Shares of Satellogic V Inc (SATL) plunged 10.9% to $6.22 Monday after the satellite-imagery company disclosed that CFO Rick Dunn will step down following a transition period. The departure strips the company of its top financial executive at a critical juncture — just weeks after it booked its largest defense contract to date and while it still burns cash on an ambitious satellite constellation buildout.

• A Seven-Year CFO Exits With No Named Successor. Satellogic announced Monday that Dunn will leave following a mutually agreed transition period.

The company has begun a search for his successor but has not named an interim or finalist. Dunn brought over 25 years of financial leadership and was originally hired in 2019 to steer the company through its commercial scale-up. Upon departure, he will receive six months of base salary, COBRA expenses, and full acceleration of all outstanding restricted stock unit awards — a generous exit package that suggests this was negotiated, not sudden. The open CFO seat creates an oversight vacuum for a company that still carries large ongoing losses, negative free cash flow, and negative equity.

• The Timing Couldn't Be Worse for Contract Execution. Satellogic recently secured a one-year contract worth more than $18 million with an international defense customer , and it signed a separate $12 million satellite delivery agreement earlier this spring, ending Q1 with $121.9 million in cash. Converting backlog into revenue requires tight financial discipline. The company reports a $65.1 million noncancelable backlog and a pipeline exceeding $1 billion in opportunities. A CFO transition mid-conversion cycle raises questions about billing, cost controls, and capital allocation precisely when execution matters most.

• The Stock Was Already Sliding Before This News. SATL has fallen roughly 28% from its June 2 close of $8.68 to today's $6.22, erasing a chunk of the rally that followed the SpaceX IPO filing euphoria. InvestingPro currently identifies Satellogic as overvalued based on its Fair Value analysis , and one model pegs fair value at just $5.75 per share. At $6.22, the stock is already nearing that floor.

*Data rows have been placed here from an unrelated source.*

Relaxed structures: GeSi2

In GeSi2, every Si atom was replaced by Sn or Pb. Each began in the structure of GeSi2, and the atoms and the lattice relaxed within its symmetry.

GeSi2 (P-3m1), relaxed in r2SCAN (VASP):
{"group": "P-3m1", "cell": {"a": 3.881, "c": 19.257}, "sites": [["Ge", "2d", "1/3", "2/3", 0.3496], ["Ge", "2d", "1/3", "2/3", 0.4774], ["Si", "2d", "1/3", "2/3", 0.0203], ["Si", "2d", "1/3", "2/3", 0.1435], ["Si", "2d", "1/3", "2/3", 0.693], ["Si", "2d", "1/3", "2/3", 0.816]]}

GeSn2 (P-3m1), relaxed in r2SCAN (VASP):
{"group": "P-3m1", "cell": {"a": 4.427, "c": 21.976}, "sites": [["Ge", "2d", "1/3", "2/3", 0.3708], ["Ge", "2d", "1/3", "2/3", 0.4844], ["Sn", "2d", "1/3", "2/3", 0.0247], ["Sn", "2d", "1/3", "2/3", 0.1533], ["Sn", "2d", "1/3", "2/3", 0.6679], ["Sn", "2d", "1/3", "2/3", 0.7974]]}

GeSn2 (P-3m1), relaxed in PBEsol (VASP):
{"group": "P-3m1", "cell": {"a": 4.411, "c": 21.85}, "sites": [["Ge", "2d", "1/3", "2/3", 0.3715], ["Ge", "2d", "1/3", "2/3", 0.4855], ["Sn", "2d", "1/3", "2/3", 0.025], ["Sn", "2d", "1/3", "2/3", 0.1537], ["Sn", "2d", "1/3", "2/3", 0.6667], ["Sn", "2d", "1/3", "2/3", 0.7963]]}

GePb2 (P-3m1), unstable to distortion according to a learned potential, relaxed in r2SCAN (VASP):
{"group": "P-3m1", "cell": {"a": 3.429, "c": 33.996}, "sites": [["Ge", "2d", "1/3", "2/3", 0.4041], ["Ge", "2d", "1/3", "2/3", 0.4787], ["Pb", "2d", "1/3", "2/3", 0.0423], ["Pb", "2d", "1/3", "2/3", 0.142], ["Pb", "2d", "1/3", "2/3", 0.6732], ["Pb", "2d", "1/3", "2/3", 0.7738]]}

GePb2 (P-3m1), unstable to distortion according to a learned potential, relaxed in PBEsol (VASP):
{"group": "P-3m1", "cell": {"a": 3.348, "c": 33.952}, "sites": [["Ge", "2d", "1/3", "2/3", 0.3981], ["Ge", "2d", "1/3", "2/3", 0.4746], ["Pb", "2d", "1/3", "2/3", 0.0422], ["Pb", "2d", "1/3", "2/3", 0.1398], ["Pb", "2d", "1/3", "2/3", 0.6785], ["Pb", "2d", "1/3", "2/3", 0.7759]]}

• Analysts Still See Upside — But the Thesis Now Carries More Risk. Wall Street's median price target sits at $10.00, with a range of $8.90 to $15.00.

Q1 revenue hit $6.1 million, up 80% year-over-year, and operating losses improved by 33%. Those numbers justified bullish calls before the CFO exit. Now, investors heading into upcoming conferences in London and New York will want one thing above all: a name and a timeline for the next finance chief.